AGAINST M/S MS CONSULTANCY, SUB-BROKER TO M/S ACME SHARES AND STOCKS PVT. LTD., MEMBER, BSE, IN THE MATTER OF SAWACA FINANCE LTD.

 

 

BACKGROUND

 

1.                  The shares of Sawaca Business Machines Ltd (earlier known as ‘Sawaca Finance Ltd’ and hereinafter referred to as ‘SFL’) were listed on The Stock Exchange, Bombay (hereinafter referred to as ‘BSE’) and Ahmedabad Stock Exchange.

 

2.                  Securities and Exchange Board of India (hereinafter referred to as ‘SEBI’) conducted an investigation into the alleged price manipulation in the scrip of SFL, during the period October – December, 1999. It was seen that there was unusual upward price movement in the shares of SFL during this period, the price having moved up from Rs. 8 to a high of Rs. 38. Similarly, it was also seen that the volumes in the shares, which were traded a total of 7 times in the whole year, prior to 26.10.99, went up significantly during the investigation period.

 

3.                  Investigations revealed that one Shri Mahendra Shah, who was subsequently appointed the Managing Director of the company, was the largest seller during the investigation period. It was observed that Shri Shah had created artificial volumes in the shares of SFL and had then offloaded a large quantity of shares in the market.

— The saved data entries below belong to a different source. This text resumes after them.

Relaxed structures from a DFT study of a Si vacancy near the interface of SiO2 on Si(001) under 1.5% biaxial compression

They can include metastable forms and reference structures, such as a clean host or a free molecule. Learned potentials proposed many of the starting structures, and made any amorphous part.

A periodic cell (H6O69Si132, charge +2, net moment 2 μB), relaxed in HSE06:
207
Lattice="10.7253 0 0 0 10.7253 0 0.5164 0.1638 30.357" pbc="T T T"
O 2.792 8.022 0.186
O 8.21 2.623 0.279
Si 4.352 4.026 0.607
Si 1.639 6.943 0.619
Si 3.905 9.142 0.632
Si 1.266 1.237 0.703
Si 7.147 1.486 0.786
Si 9.328 3.69 0.829
Si 7.343 7.207 0.794
Si 9.001 8.925 0.759
Si 2.792 5.279 1.898
Si 8.218 5.391 2.017
Si 0.095 8.046 2.013
Si 5.506 8.036 1.994
Si 2.79 10.719 1.99
Si 5.585 2.687 2.082
Si 0.065 2.535 2.213
Si 8.185 10.631 2.16
Si 4.17 6.605 3.312
Si 4.169 1.313 3.367
Si 1.487 3.974 3.375
Si 6.893 4.043 3.43
Si 9.585 6.643 3.432
Si 1.456 9.378 3.38
Si 6.749 9.361 3.472
Si 9.501 1.206 3.562
Si 2.822 7.976 4.709
Si 2.823 2.635 4.767
Si 8.172 2.645 4.835
Si 0.178 5.298 4.808
Si 5.491 5.324 4.795
Si 8.167 7.984 4.773
Si 5.452 10.714 4.833
Si 0.16 10.625 4.886
Si 1.516 6.655 6.147
Si 4.126 9.311 6.144
Si 1.497 1.292 6.179
Si 6.825 1.305 6.189
Si 4.165 3.957 6.156
Si 9.55 3.959 6.177
Si 6.842 6.649 6.168
Si 9.505 9.29 6.19
Si 2.844 5.313 7.539
Si 8.189 5.292 7.54
Si 0.145 7.955 7.542
Si 5.484 7.987 7.535
Si 8.175 10.668 7.549
Si 0.145 2.615 7.565
Si 5.486 2.621 7.566
Si 2.808 10.643 7.551
Si 4.161 1.243 8.918
Si 9.517 1.273 8.936
Si 1.503 3.963 8.901
Si 6.84 3.959 8.916
Si 4.174 6.64 8.943
Si 9.541 6.617 8.915
Si 1.47 9.297 8.926
Si 6.831 9.318 8.905
Si 2.848 2.624 10.267
Si 8.147 2.606 10.304
Si 5.538 5.306 10.315
Si 10.895 5.287 10.287
Si 2.804 7.959 10.326
Si 8.174 7.958 10.256
Si 5.476 10.613 10.304
Si 10.861 10.638 10.296
Si 1.523 1.266 11.611
Si 9.515 3.972 11.623
Si 9.492 9.284 11.635
Si 6.777 1.258 11.666
Si 4.183 3.956 11.662
Si 1.493 6.593 11.721
Si 6.887 6.639 11.699
Si 4.179 9.247 11.719
Si 10.859 2.595 12.911
Si 10.794 7.925 13.024
Si 8.087 10.578 12.978
Si 2.858 10.678 13.022
Si 5.483 2.635 13.081
Si 2.895 5.266 13.097
Si 8.249 5.318 13.075
Si 5.507 7.875 13.13
Si 9.465 1.247 14.187
Si 1.458 3.9 14.318
Si 1.466 9.287 14.269
Si 6.898 3.961 14.377
Si 4.21 1.24 14.496
Si 6.799 9.285 14.461
Si 4.274 6.482 14.606
Si 9.546 6.635 14.554
Si 10.803 10.643 15.529
Si 2.487 2.299 15.69
Si 8.287 2.603 15.668
Si 2.835 8.054 15.66
Si 0.325 5.297 15.797
Si 8.112 7.983 15.893
Si 5.549 10.674 15.895
O 1.145 1.143 16.178
Si 4.904 5.653 16.878
Si 9.9 3.685 16.977
Si 7.195 1.145 17.115
Si 1.94 6.481 17.087
Si 3.92 9.507 17.106
Si 9.332 9.608 17.093
O 2.373 2.734 17.304
O 5.43 4.189 17.422
Si 0.826 2.183 17.544
O 3.366 5.748 17.494
Si 6.697 7.106 17.614
H 2.945 10.494 17.648
O 8.297 10.761 17.638
H 9.405 4.066 18.303
O 10.06 8.88 18.347
O 6.672 2.063 18.358
O 1.193 6.978 18.438
Si 6.182 3.561 18.741
Si 5.28 8.559 18.71
O 0.405 1.264 18.776
O 9.45 6.403 19.132
Si 10.588 7.56 19.144
O 7.439 4.5 19.173
Si 7.873 6.06 19.403
O 5.897 9.856 19.488
O 4.688 7.545 19.856
O 5.206 3.47 20.007
Si 10.689 1.323 20.359
O 10.993 8.056 20.618
O 4.52 1.022 20.737
O 9.097 1.227 20.669
O 0.456 2.759 20.864
Si 5.476 10.475 20.93
O 7.651 6.418 20.968
O 0.647 10.722 20.981
Si 4.491 2.582 21.156
O 2.978 3.061 21.238
Si 4.476 7.744 21.46
Si 10.718 9.346 21.553
O 9.106 9.54 21.621
O 6.827 0.21 21.655
O 1.391 5.083 21.742
Si 8.415 0.268 21.804
Si 1.54 3.46 21.834
O 2.979 7.275 21.805
O 4.702 9.322 21.764
O 5.514 6.87 22.329
Si 6.994 6.229 22.44
O 5.228 2.736 22.578
Si 2.247 6.114 22.65
O 6.95 4.666 22.844
O 0.621 9.128 22.999
O 8.726 0.777 23.298
O 1.246 2.872 23.3
O 3.376 5.211 23.371
Si 6.142 3.518 23.649
O 7.809 7.001 23.6
O 1.359 6.767 23.817
H 1.724 3.196 24.067
Si 0.692 8.16 24.276
O 7.101 2.48 24.413
Si 7.966 1.146 24.672
O 5.242 4.2 24.809
O 9.968 7.813 24.834
Si 3.85 4.999 24.892
Si 8.523 7.178 25.038
O 7.014 10.644 25.169
O 1.527 8.917 25.404
O 2.688 4.084 25.566
O 4.024 6.41 25.637
O 9.113 1.428 25.769
O 8.628 5.74 25.793
O 7.752 8.219 25.999
O 5.256 8.741 26.041
Si 6.718 9.432 26.206
O 0.714 2.598 26.446
H 2.963 10.622 26.562
Si 4.415 7.531 26.73
Si 2.156 9.423 26.796
Si 9.94 2.178 26.916
Si 1.986 3.48 26.885
O 9.176 3.557 27.29
Si 8.827 5.136 27.278
O 3.088 8.204 27.356
O 3.045 2.537 27.653
O 5.183 4.102 27.726
O 6.831 10.028 27.715
O 1.598 4.698 27.865
O 5.263 6.772 27.89
O 0.986 9.77 27.86
O 10.022 5.959 28.026
O 5.311 1.412 28.076
O 7.472 5.337 28.12
O 10.086 1.144 28.164
Si 4.485 2.767 28.325
Si 5.902 5.389 28.417
Si 6.071 0.193 28.814
Si 0.57 5.422 28.864
Si 10.785 10.594 28.881
O 1.37 6.586 29.646
O 9.711 9.571 29.552
O 5.029 9.991 29.643
H 7.58 7.126 29.724
O 7.117 0.849 29.849
O 4.342 3.047 29.92
O 10.752 4.347 29.939
O 5.678 5.275 30.034
H 2.338 2.377 30.128
O 0.904 0.351 30.175

A periodic cell (H12O138Si265, charge +2), relaxed in HSE06:
415
Lattice="10.7253 10.7253 0 -10.7253 10.7253 0 0.5164 0.1638 30.357" pbc="T T T"
O -7.941 8.044 0.178
O 2.787 8.052 0.163
O -2.524 2.655 0.271
O -2.527 13.376 0.258
Si 1.639 6.974 0.626
Si -6.83 9.16 0.646
Si 3.897 9.169 0.631
Si -6.371 14.764 0.622
Si 4.357 14.765 0.628
Si 1.633 17.688 0.624
Si 1.266 1.272 0.746
Si 1.27 11.999 0.709
Si -1.408 3.715 0.842
Si -3.378 7.243 0.805
Si -1.708 8.957 0.771
Si -3.577 12.236 0.801
Si 7.146 12.237 0.797
Si -1.414 14.44 0.829
Si -3.391 17.96 0.811
Si -1.729 19.673 0.791
Si 2.789 5.307 1.875
Si 2.787 16.027 1.878
Si -2.51 5.42 2.015
Si -5.223 8.063 1.993
Si 0.102 8.074 2.008
Si 5.495 8.072 1.988
Si -7.932 10.742 1.997
Si 2.791 10.75 1.981
Si -2.514 16.139 2.013
Si 0.094 18.79 2.004
Si -2.534 10.662 2.149
Si -5.133 13.437 2.08
Si 5.591 13.434 2.081
Si 0.054 2.576 2.225
Si 8.18 10.664 2.154
Si 0.047 13.287 2.202
Si 4.161 6.638 3.303
Si 4.163 17.352 3.308
Si 1.484 4.016 3.372
Si -3.839 4.076 3.437
Si -1.141 6.675 3.427
Si -9.281 9.404 3.384
Si 1.453 9.416 3.383
Si -6.557 12.073 3.367
Si 4.165 12.07 3.365
Si 1.479 14.724 3.361
Si -3.839 14.803 3.439
Si -1.145 17.394 3.426
Si -3.978 9.398 3.463
Si 6.737 9.401 3.466
Si -1.225 11.959 3.571
Si 9.494 11.958 3.571
Si 2.819 8.012 4.69
Si 2.815 18.729 4.688
Si -2.559 2.676 4.82
Si 0.174 5.336 4.8
Si -5.245 5.353 4.784
Si -2.559 8.021 4.756
Si -5.273 10.749 4.82
Si 5.445 10.749 4.826
Si -7.904 13.4 4.753
Si -2.553 13.404 4.819
Si 2.818 13.394 4.753
Si -5.242 16.095 4.775
Si 0.174 16.051 4.792
Si -2.564 18.746 4.75
Si 0.164 10.665 4.876
Si 0.152 21.382 4.872
Si 1.511 6.698 6.136
Si -6.608 9.346 6.122
Si 4.117 9.348 6.136
Si -6.567 14.738 6.14
Si 1.508 17.412 6.134
Si -1.183 3.992 6.162
Si -3.889 6.687 6.151
Si -1.219 9.328 6.178
Si -9.239 12.056 6.157
Si -3.904 12.073 6.176
Si 1.499 12.054 6.176
Si 6.814 12.072 6.183
Si -1.177 14.717 6.167
Si 4.153 14.716 6.152
Si -3.893 17.423 6.154
Si -1.235 20.052 6.18
Si 0.135 2.647 7.542
Si -2.542 5.328 7.516
Si 2.831 5.354 7.526
Si -5.25 8.027 7.509
Si 0.146 8 7.528
Si 5.483 8.038 7.526
Si -7.931 10.685 7.513
Si -2.549 10.71 7.524
Si 2.808 10.685 7.544
Si 8.163 10.707 7.535
Si -5.238 13.407 7.531
Si -2.541 16.061 7.511
Si 2.831 16.075 7.528
Si 0.131 18.715 7.516
Si 0.148 13.382 7.553
Si 5.476 13.384 7.556
Si 1.483 3.998 8.882
Si -1.184 6.652 8.885
Si 4.163 6.69 8.921
Si 1.469 9.342 8.919
Si -3.897 9.36 8.873
Si 6.811 9.381 8.912
Si -6.587 12.044 8.854
Si -1.201 12.033 8.918
Si 4.154 12.014 8.919
Si 9.504 12.039 8.92
Si -3.876 14.728 8.898
Si 1.497 14.726 8.906
Si 6.833 14.728 8.899
Si -1.201 17.383 8.896
Si 4.165 17.41 8.921
Si 1.45 20.07 8.888
Si -2.548 7.998 10.217
Si -5.265 10.706 10.212
Si -7.905 13.375 10.244
Si -2.562 18.732 10.237
Si 0.154 5.317 10.268
Si 2.814 8.013 10.319
Si 0.143 10.691 10.291
Si 5.469 10.686 10.331
Si -2.554 13.384 10.292
Si 2.85 13.395 10.275
Si 8.14 13.376 10.289
Si -5.203 16.063 10.278
Si 0.151 16.062 10.275
Si 5.529 16.076 10.29
Si 2.783 18.74 10.28
Si 0.118 21.398 10.273
Si -1.231 4.016 11.617
Si -1.223 9.312 11.599
Si 9.47 9.335 11.626
Si -6.578 9.379 11.605
Si -9.235 12.024 11.604
Si -3.931 12.009 11.605
Si 1.527 12.036 11.623
Si -6.562 14.715 11.62
Si 1.507 6.613 11.676
Si -3.839 6.687 11.656
Si 4.156 9.323 11.737
Si 6.769 12.074 11.694
Si -1.164 14.699 11.65
Si 4.192 14.737 11.662
Si -3.88 17.411 11.653
Si 1.469 17.384 11.687
Si 0.105 2.625 12.906
Si -5.214 8.061 12.949
Si -2.628 10.623 12.933
Si 0.097 7.946 12.968
Si 8.071 10.631 12.976
Si -7.913 10.694 13.01
Si -5.31 13.337 13.032
Si 0.212 13.379 12.997
Si -2.5 16.112 13.028
Si 2.878 16.072 13.047
Si 0.034 18.69 13.012
Si 2.889 5.284 13.08
Si -2.491 5.362 13.066
Si 5.497 7.928 13.113
Si 2.848 10.756 13.071
Si 5.487 13.454 13.136
Si -1.228 11.968 14.149
Si 1.45 9.303 14.239
Si 9.438 12.018 14.208
Si -3.641 14.465 14.153
Si 1.458 3.91 14.305
Si 1.434 20.021 14.287
Si -3.91 9.322 14.407
Si 1.559 14.702 14.405
Si 4.24 17.483 14.367
Si -1.144 6.668 14.496
Si 6.769 9.344 14.456
Si -6.541 11.953 14.495
Si 4.146 12.11 14.536
Si 6.879 14.83 14.486
Si -1.247 17.408 14.537
Si 4.281 6.506 14.567
Si 0.031 10.582 15.55
Si 10.776 10.665 15.53
Si 2.832 8.074 15.632
Si 2.478 2.311 15.693
Si -2.415 13.291 15.693
Si 8.266 13.373 15.691
Si 0.221 16.047 15.749
Si 2.794 18.767 15.679
Si 0.32 5.305 15.77
Si -5.009 5.668 15.842
Si -2.548 8.036 15.822
Si 8.06 8.025 15.896
Si -5.191 10.649 15.868
Si 5.501 10.747 15.86
Si 3.016 13.633 15.952
O 1.146 1.144 16.184
O 1.036 11.656 16.254
Si 4.901 5.683 16.858
Si -0.811 3.695 16.977
Si 1.936 6.487 17.041
Si -0.775 14.36 16.954
Si -6.79 9.46 17.097
Si 3.898 9.549 17.077
Si -1.413 9.594 17.077
Si 9.298 9.631 17.1
Si -3.561 11.832 17.098
Si 7.157 11.891 17.108
Si 4.189 15.27 17.073
Si 1.775 17.201 17.069
O 2.376 2.727 17.314
Si 0.804 12.733 17.444
O -5.27 14.932 17.357
Si 0.825 2.18 17.548
O 3.357 5.739 17.451
Si -3.88 7.014 17.465
O 2.325 13.299 17.457
Si 6.657 7.153 17.645
H 2.898 10.496 17.632
O -2.465 10.736 17.637
O 8.257 10.781 17.61
O 2.989 16.257 17.601
H -7.703 10.446 17.742
H -1.259 4.082 18.315
O -0.739 8.817 18.341
O -4.069 12.789 18.318
H -1.313 14.728 18.271
O 1.188 6.978 18.395
O 6.665 12.718 18.411
O 4.95 14.706 18.387
O 1.105 17.856 18.39
O -0.791 19.672 18.428
Si -5.402 8.41 18.609
Si 5.194 8.589 18.721
O 0.259 11.961 18.745
Si -4.555 14.29 18.694
O 0.387 1.25 18.77
Si -0.143 7.524 19.126
Si 6.225 14.086 19.143
O -3.304 15.225 19.149
O -1.308 17.141 19.116
O -3.254 4.4 19.195
O -1.239 6.327 19.173
Si -0.215 18.339 19.163
Si -2.819 5.961 19.381
O -4.765 9.718 19.385
Si -2.877 16.784 19.399
O 5.744 9.869 19.576
O -5.984 7.431 19.789
O 4.571 7.532 19.815
O -5.556 14.19 19.942
Si 0.013 12.027 20.345
Si -0.055 1.269 20.353
O 0.29 8.022 20.592
O -6.131 11.699 20.594
O 5.773 13.76 20.635
O 9.082 11.87 20.67
O 0.207 18.767 20.654
Si -5.197 10.405 20.8
O -1.561 11.994 20.754
O 0.654 13.409 20.832
O 0.426 2.693 20.893
O -3.101 6.324 20.941
O 0.693 10.68 20.935
O -10.065 10.685 20.971
O -3.066 17.117 20.978
Si 5.447 10.337 21.102
Si -6.227 13.243 21.076
O 2.969 2.952 21.188
O 4.423 11.569 21.177
O 3.198 13.85 21.259
Si 4.42 7.59 21.434
Si -6.226 7.692 21.382
Si 0.029 9.319 21.517
O -3.859 10.877 21.544
Si 4.597 13.133 21.54
O -6.013 9.281 21.637
O -1.582 9.521 21.578
Si 0.033 20.056 21.615
O 1.365 4.985 21.74
O 6.845 10.804 21.723
O 3.006 17.948 21.749
Si 1.551 3.367 21.832
O 2.907 7.194 21.794
O 9.163 9.544 21.817
Si -2.283 10.965 21.791
Si 1.705 14.123 21.821
O 1.477 15.737 21.767
O 4.788 9.096 21.898
Si 8.421 10.98 21.876
O 5.407 6.569 22.188
O -5.201 6.858 22.298
Si -3.752 6.158 22.424
Si -3.787 16.838 22.408
O -5.494 13.394 22.503
Si 2.318 16.799 22.65
Si 2.177 6.044 22.654
O -3.718 15.272 22.794
O -3.865 4.604 22.866
O 0.647 9.103 22.971
O 0.767 19.836 23.015
O 5.098 13.328 23.059
O 1.31 2.77 23.304
O -2.032 11.414 23.312
O 8.68 11.645 23.315
O 1.44 13.482 23.272
O 3.304 5.159 23.389
O 3.467 15.953 23.41
O -2.921 6.93 23.575
Si -4.591 14.166 23.596
O -3.156 17.674 23.634
O 1.261 6.71 23.791
O 1.418 17.45 23.807
Si 6.138 14.27 23.865
H 1.772 3.122 24.069
H 1.866 13.844 24.054
Si 0.671 18.803 24.249
Si 0.657 8.136 24.251
O -3.663 13.13 24.393
O -0.847 18.416 24.523
O 7.175 13.315 24.637
Si -2.766 11.826 24.683
Si 7.989 11.927 24.748
O -5.49 14.888 24.731
O -0.815 7.863 24.791
Si 3.855 4.972 24.886
Si -2.226 7.156 25.018
O 5.317 15.099 24.983
Si 3.862 15.787 24.962
Si -2.274 17.881 24.977
O -3.707 10.611 25.208
O 7.024 10.686 25.183
O 1.509 8.851 25.392
O 1.314 19.473 25.54
O 2.715 4.073 25.607
O 4.072 6.397 25.594
O 2.714 14.817 25.58
O -1.601 12.161 25.743
O 3.919 17.212 25.689
O -2.064 5.728 25.774
O 9.179 12.108 25.816
O -2.134 16.477 25.784
O -3.03 8.163 25.987
O 7.832 8.279 25.958
O 5.311 8.72 26.017
O -5.5 8.768 26.09
Si -4.018 9.408 26.247
Si 6.751 9.452 26.206
H -7.898 10.585 26.361
O 0.728 13.335 26.429
O 0.723 2.618 26.49
H 2.95 10.597 26.479
Si 4.45 7.519 26.7
Si -6.352 7.575 26.791
Si -8.658 9.412 26.8
Si 2.157 9.399 26.762
Si 2.005 3.486 26.93
Si -0.772 12.908 26.897
Si 1.996 14.212 26.896
Si -0.771 2.191 26.966
O -1.571 3.561 27.289
Si -1.898 5.146 27.276
O 3.118 8.197 27.309
O -1.542 14.288 27.254
Si -1.895 15.868 27.266
O -7.663 8.277 27.414
O -3.873 10.005 27.749
O 6.839 10.037 27.717
O -7.667 13.253 27.681
O 3.051 13.266 27.663
O -5.524 14.815 27.719
O 5.176 14.844 27.747
O 1.004 9.767 27.836
O 1.622 4.714 27.897
O -5.497 6.785 27.919
O 5.285 6.757 27.861
O 1.602 15.428 27.871
O 0.983 20.576 27.906
O -0.692 5.959 28.011
O -0.687 16.694 27.982
O -3.265 5.379 28.088
O -0.623 11.865 28.131
O -5.395 12.129 28.068
O 5.321 12.152 28.066
O -3.238 16.055 28.127
O 10.084 11.922 28.238
Si -6.218 13.482 28.34
Si 4.491 13.5 28.343
Si -4.811 16.105 28.419
Si 5.897 16.132 28.433
Si -4.643 10.916 28.835
Si 6.078 10.935 28.82
Si 0.573 5.442 28.88
Si 0.089 10.602 28.869
Si 10.772 10.635 28.946
Si 0.568 16.166 28.862
O 1.358 6.621 29.647
O -0.98 9.591 29.555
O 9.7 9.594 29.575
O -5.701 10.002 29.649
O 5.028 10.009 29.633
O 1.366 17.333 29.636
H -3.142 7.158 29.735
H -3.151 17.881 29.738
O 7.119 11.6 29.848
O 0.019 4.369 29.944
O -3.605 11.587 29.861
O -6.359 13.77 29.927
O 4.358 13.776 29.933
O 0 15.101 29.926
O -5.051 16.006 30.027
O 5.697 16.005 30.046
H 2.332 2.39 30.142
O 0.954 11.114 30.13
O -9.843 11.102 30.244
H 2.335 13.168 30.161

It was also seen that Shri Shah had put in large buy orders to influence the price of the scrip and had created false/misleading appearance of demand/interest in the shares of SFL, thereby influencing the share price of the scrip.

 

4.                  Further investigations revealed that M S Consultancy (hereinafter referred to as ‘MSC’), sub-broker to M/s Acme Shares and Stocks Pvt. Ltd., member, BSE,  had dealt in the scrip for its client Sri Viraj Gandhi, details of which are as follows

 

Settlement no

Purchases

Sales

Gross

Net

35

200

200

400

0

36

2500

27700

30200

-25200

37

14700

18000

32700

-3300

40

0

500

500

-500

Total

17400

46400

63800

-29000

 

 

5. In order to ascertain the details of the above transactions and also to determine the role of MSC/its client in the price manipulation of the shares of SFL, summons were issued by the Investigating Authority, advising them to appear before the Authority. However, neither MSC nor its representative respond to the summons issued by SEBI nor appeared before the investigating authority, an act that is in violation of the Code of Conduct as prescribed under Schedule II read with regulation 15 of Securities and Exchange Board of India (Stock Brokers and Sub Brokers) Regulations, 1992 (hereinafter referred to as “Broker Regulations”).

 

ENQUIRY PROCEEDINGS

 

6. Having considered the investigation report, Chairman, SEBI, vide order dated 24th July 2003, appointed an Enquiry Officer (hereinafter referred to as “Enquiry Officer”) to enquire into the alleged violations committed by MSC.

 

7. As required under regulation 6 of Securities and Exchange Board of India (Procedure for holding Enquiry by Enquiry Officer and imposing penalty) Regulations, 2002 (hereinafter referred to as “the Regulations”), the Enquiry Officer issued a show cause notice to MSC dated 9th December 2003, advising them to show cause as to why action should not initiated for violation of FUTP Regulations and Code of Conduct of Broker Regulations. MSC did not respond to the said show cause notice.

 

8. Enquiry Officer had provided an opportunity of personal hearing on 24th February 2004, which was intimated to MSC vide letter dated 30th January 2004. Neither MSC nor of any its representative appeared for the same. I note that on 5th March 2004, Enquiry Officer had scheduled second opportunity of personal hearing for MSC, which was communicated to MSC vide letter dated 24th February 2004, on which date Shri Mahendra S Thakkar, the authorized representative of MSC attended the hearing and made his submissions. He inter alia submitted as follows :

 

i. MSC had not responded to the summons of the investigating authority as they were under the impression that the summonses were for Sawaca Communications (another case being investigated by SEBI) and it may not be necessary to appear separately for Sawaca Finance.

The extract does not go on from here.